* Exercise description: Nothing is to be output except the lines from the one containing "C 1.465 3.766 24.18" through the end of the material, each reproduced exactly.
>>
Relaxed structures: Ru3Ga4

Biaxial strain was applied to Ru3Ga4 in the (100) plane. Positive strain is tensile. The atoms and the rest of the lattice relaxed, so that the only stress is the imposed one.

Ru3Ga4 (C2/m), -1% biaxial strain in the (100) plane, relaxed in PBEsol:
{"group": "C2/m", "cell": {"a": 11.789, "b": 4.027, "c": 5.046, "beta": 110.05}, "sites": [["Ga", "4i", 0.0603, 0.5, 0.3147], ["Ga", "4i", 0.1737, 0, 0.811], ["Ru", "2a", 0, 0, 0], ["Ru", "4i", 0.2128, 0, 0.3416]]}

Ru3Ga4 (C2/m), -0.5% biaxial strain in the (100) plane, relaxed in PBEsol:
{"group": "C2/m", "cell": {"a": 11.717, "b": 4.047, "c": 5.072, "beta": 110.18}, "sites": [["Ga", "4i", 0.0593, 0.5, 0.3125], ["Ga", "4i", 0.175, 0, 0.8125], ["Ru", "2a", 0, 0, 0], ["Ru", "4i", 0.213, 0, 0.3426]]}

Ru3Ga4 (C2/m), +0.5% biaxial strain in the (100) plane, relaxed in PBEsol:
{"group": "C2/m", "cell": {"a": 11.561, "b": 4.088, "c": 5.123, "beta": 110.35}, "sites": [["Ga", "4i", 0.0573, 0.5, 0.3077], ["Ga", "4i", 0.1773, 0, 0.815], ["Ru", "2a", 0, 0, 0], ["Ru", "4i", 0.2135, 0, 0.3446]]}

Ru3Ga4 (C2/m), +1% biaxial strain in the (100) plane, relaxed in PBEsol:
{"group": "C2/m", "cell": {"a": 11.475, "b": 4.108, "c": 5.148, "beta": 110.4}, "sites": [["Ga", "4i", 0.0562, 0.5, 0.305], ["Ga", "4i", 0.1784, 0, 0.8159], ["Ru", "2a", 0, 0, 0], ["Ru", "4i", 0.2139, 0, 0.3457]]}

Ru3Ga4 (C2/m), +1% biaxial strain in the (100) plane, other dimensions held, relaxed in PBEsol:
{"group": "C2/m", "cell": {"a": 11.654, "b": 4.108, "c": 5.149, "beta": 110.47}, "sites": [["Ga", "4i", 0.0586, 0.5, 0.3062], ["Ga", "4i", 0.1771, 0, 0.8157], ["Ru", "2a", 0, 0, 0], ["Ru", "4i", 0.2133, 0, 0.3454]]}

Relaxed structures: BiInSb2Te6

Hydrostatic pressure was applied to BiInSb2Te6. The atoms and the lattice relaxed at each pressure.

BiInSb2Te6 (R3m), at 0.5 GPa, relaxed in PBE+D3(BJ):
{"group": "R3m", "cell": {"a": 4.29, "c": 58.878}, "sites": [["Bi", "3a", 0, 0, 0.2005], ["In", "3a", 0, 0, 0.3006], ["Sb", "3a", 0, 0, 0.699], ["Sb", "3a", 0, 0, 0.799], ["Te", "3a", 0, 0, 0.1034], ["Te", "3a", 0, 0, 0.3944], ["Te", "3a", 0, 0, 0.4983], ["Te", "3a", 0, 0, 0.6082], ["Te", "3a", 0, 0, 0.8973], ["Te", "3a", 0, 0, 0.9994]]}

BiInSb2Te6 (R3m), at 1 GPa, relaxed in PBE+D3(BJ):
{"group": "R3m", "cell": {"a": 4.277, "c": 58.569}, "sites": [["Bi", "3a", 0, 0, 0.2006], ["In", "3a", 0, 0, 0.3005], ["Sb", "3a", 0, 0, 0.699], ["Sb", "3a", 0, 0, 0.799], ["Te", "3a", 0, 0, 0.1031], ["Te", "3a", 0, 0, 0.3946], ["Te", "3a", 0, 0, 0.4984], ["Te", "3a", 0, 0, 0.6079], ["Te", "3a", 0, 0, 0.8976], ["Te", "3a", 0, 0, 0.9993]]}

BiInSb2Te6 (R3m), at 2 GPa, relaxed in PBE+D3(BJ):
{"group": "R3m", "cell": {"a": 4.25, "c": 58.116}, "sites": [["Bi", "3a", 0, 0, 0.2008], ["In", "3a", 0, 0, 0.3004], ["Sb", "3a", 0, 0, 0.6991], ["Sb", "3a", 0, 0, 0.7989], ["Te", "3a", 0, 0, 0.1028], ["Te", "3a", 0, 0, 0.3949], ["Te", "3a", 0, 0, 0.4984], ["Te", "3a", 0, 0, 0.6075], ["Te", "3a", 0, 0, 0.8982], ["Te", "3a", 0, 0, 0.9991]]}

Relaxed structures: Mo3Al

In Mo3Al, every Mo atom was replaced by Cu or Ru. Each began in the structure of Mo3Al, and the atoms and the lattice relaxed within its symmetry.

Cu3Al (Pm-3n), relaxed in PBEsol (our DFT code):
{"group": "Pm-3n", "cell": {"a": 4.596}, "sites": [["Al", "2a", 0, 0, 0], ["Cu", "6c", 0, 0.5, 0.25]]}

Cu3Al (Pm-3n), relaxed in AM05 (Quantum ESPRESSO):
{"group": "Pm-3n", "cell": {"a": 4.592}, "sites": [["Al", "2a", 0, 0, 0], ["Cu", "6c", 0, 0.5, 0.25]]}

Ru3Al (Pm-3n), unstable to distortion according to a learned potential, relaxed in PBEsol (our DFT code):
{"group": "Pm-3n", "cell": {"a": 4.789}, "sites": [["Al", "2a", 0, 0, 0], ["Ru", "6c", 0, 0.5, 0.25]]}

Ru3Al (Pm-3n), unstable to distortion according to a learned potential, relaxed in AM05 (Quantum ESPRESSO):
{"group": "Pm-3n", "cell": {"a": 4.781}, "sites": [["Al", "2a", 0, 0, 0], ["Ru", "6c", 0, 0.5, 0.25]]}

Ru3Al (Pm-3n), unstable to distortion according to a learned potential, relaxed in r2SCAN (our DFT code):
{"group": "Pm-3n", "cell": {"a": 4.806}, "sites": [["Al", "2a", 0, 0, 0], ["Ru", "6c", 0, 0.5, 0.25]]}

Cu3Al (Pm-3n), held on the lattice of Mo3Al, relaxed in PBEsol (our DFT code):
{"group": "Pm-3n", "cell": {"a": 4.92}, "sites": [["Al", "2a", 0, 0, 0], ["Cu", "6c", 0, 0.5, 0.25]]}

Cu3Al (Pm-3n), held on the lattice of Mo3Al, relaxed in AM05 (Quantum ESPRESSO):
{"group": "Pm-3n", "cell": {"a": 4.915}, "sites": [["Al", "2a", 0, 0, 0], ["Cu", "6c", 0, 0.5, 0.25]]}

Cu3Al (Pm-3n), held on the lattice of Mo3Al, relaxed in r2SCAN (our DFT code):
{"group": "Pm-3n", "cell": {"a": 4.946}, "sites": [["Al", "2a", 0, 0, 0], ["Cu", "6c", 0, 0.5, 0.25]]}
Relaxed structures: P-6m2 WC(10-11) on P-6m2 NbN(10-11)

1 cell of WC(10-11) on 1 of NbN(10-11), with [1-210] along [1-210]; the film is strained by +1.5% and +1.4% in the plane and −0.7% along its normal. The learned potential PET-MAD placed the film on the substrate, for up to three pairs of terminations. DFT then relaxed up to 6 Å on each side of the interface, with the rest of the substrate held and the rest of the film rigid, and the same atoms of each slab alone.

The interface (7 C, 7 N, 7 Nb and 7 W atoms), relaxed in r2SCAN+rVV10:
28
Lattice="2.9481 0 0 1.474 3.8433 0 0 0 38.4" pbc="T T F"
N 2.949 2.883 6.732
Nb 1.481 1.405 6.978
N 2.949 0.846 8.558
Nb 2.95 3.038 8.854
N 1.474 2.537 10.469
Nb 2.949 0.903 10.782
N 1.474 0.394 12.373
Nb 1.474 2.599 12.691
N 2.948 2.091 14.28
Nb 1.474 0.451 14.598
N 1.475 3.783 16.19
Nb 2.948 2.147 16.503
N 1.474 1.637 18.067
Nb 1.472 3.829 18.432
W 1.478 1.634 20.225
C 2.94 3.301 20.26
W 4.415 3.827 21.989
C 1.467 1.614 22.355
W 2.941 2.137 23.881
C 1.465 3.766 24.18
W 1.464 0.441 25.743
C 2.938 2.079 26.057
W 1.464 2.593 27.622
C 1.462 0.379 27.924
W 2.937 0.9 29.517
C 1.463 2.544 29.805
W 2.94 3.107 31.345
C 2.935 0.804 31.629

The strained slab of P-6m2 WC(10-11) alone (7 C and 7 W atoms), relaxed in r2SCAN+rVV10:
14
Lattice="2.9481 0 0 1.474 3.8433 0 0 0 25.6" pbc="T T F"
W 1.475 1.733 7.101
C 2.947 3.347 7.311
W 2.943 0.016 8.871
C 1.469 1.664 9.169
W 2.943 2.174 10.744
C 1.468 3.808 11.056
W 1.467 0.478 12.611
C 2.941 2.116 12.925
W 1.467 2.63 14.49
C 1.466 0.416 14.791
W 2.94 0.938 16.384
C 1.467 2.581 16.672
W 2.943 3.144 18.213
C 2.938 0.841 18.497
Relaxed structures: KF

In KF, a fraction x of the F atoms was replaced by H. Every composition used one cell of 8 atoms with 4 of these sites, and the atoms and the lattice relaxed.

KF (Fm-3m), relaxed in PBEsol+D3 (SIESTA):
{"group": "Fm-3m", "cell": {"a": 5.281}, "sites": [["F", "4b", 0, 0, 0.5], ["K", "4a", 0, 0, 0]]}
<<
* Written answer:
C 1.465 3.766 24.18
W 1.464 0.441 25.743
C 2.938 2.079 26.057
W 1.464 2.593 27.622
C 1.462 0.379 27.924
W 2.937 0.9 29.517
C 1.463 2.544 29.805
W 2.94 3.107 31.345
C 2.935 0.804 31.629

The strained slab of P-6m2 WC(10-11) alone (7 C and 7 W atoms), relaxed in r2SCAN+rVV10:
14
Lattice="2.9481 0 0 1.474 3.8433 0 0 0 25.6" pbc="T T F"
W 1.475 1.733 7.101
C 2.947 3.347 7.311
W 2.943 0.016 8.871
C 1.469 1.664 9.169
W 2.943 2.174 10.744
C 1.468 3.808 11.056
W 1.467 0.478 12.611
C 2.941 2.116 12.925
W 1.467 2.63 14.49
C 1.466 0.416 14.791
W 2.94 0.938 16.384
C 1.467 2.581 16.672
W 2.943 3.144 18.213
C 2.938 0.841 18.497
Relaxed structures: KF

In KF, a fraction x of the F atoms was replaced by H. Every composition used one cell of 8 atoms with 4 of these sites, and the atoms and the lattice relaxed.

KF (Fm-3m), relaxed in PBEsol+D3 (SIESTA):
{"group": "Fm-3m", "cell": {"a": 5.281}, "sites": [["F", "4b", 0, 0, 0.5], ["K", "4a", 0, 0, 0]]}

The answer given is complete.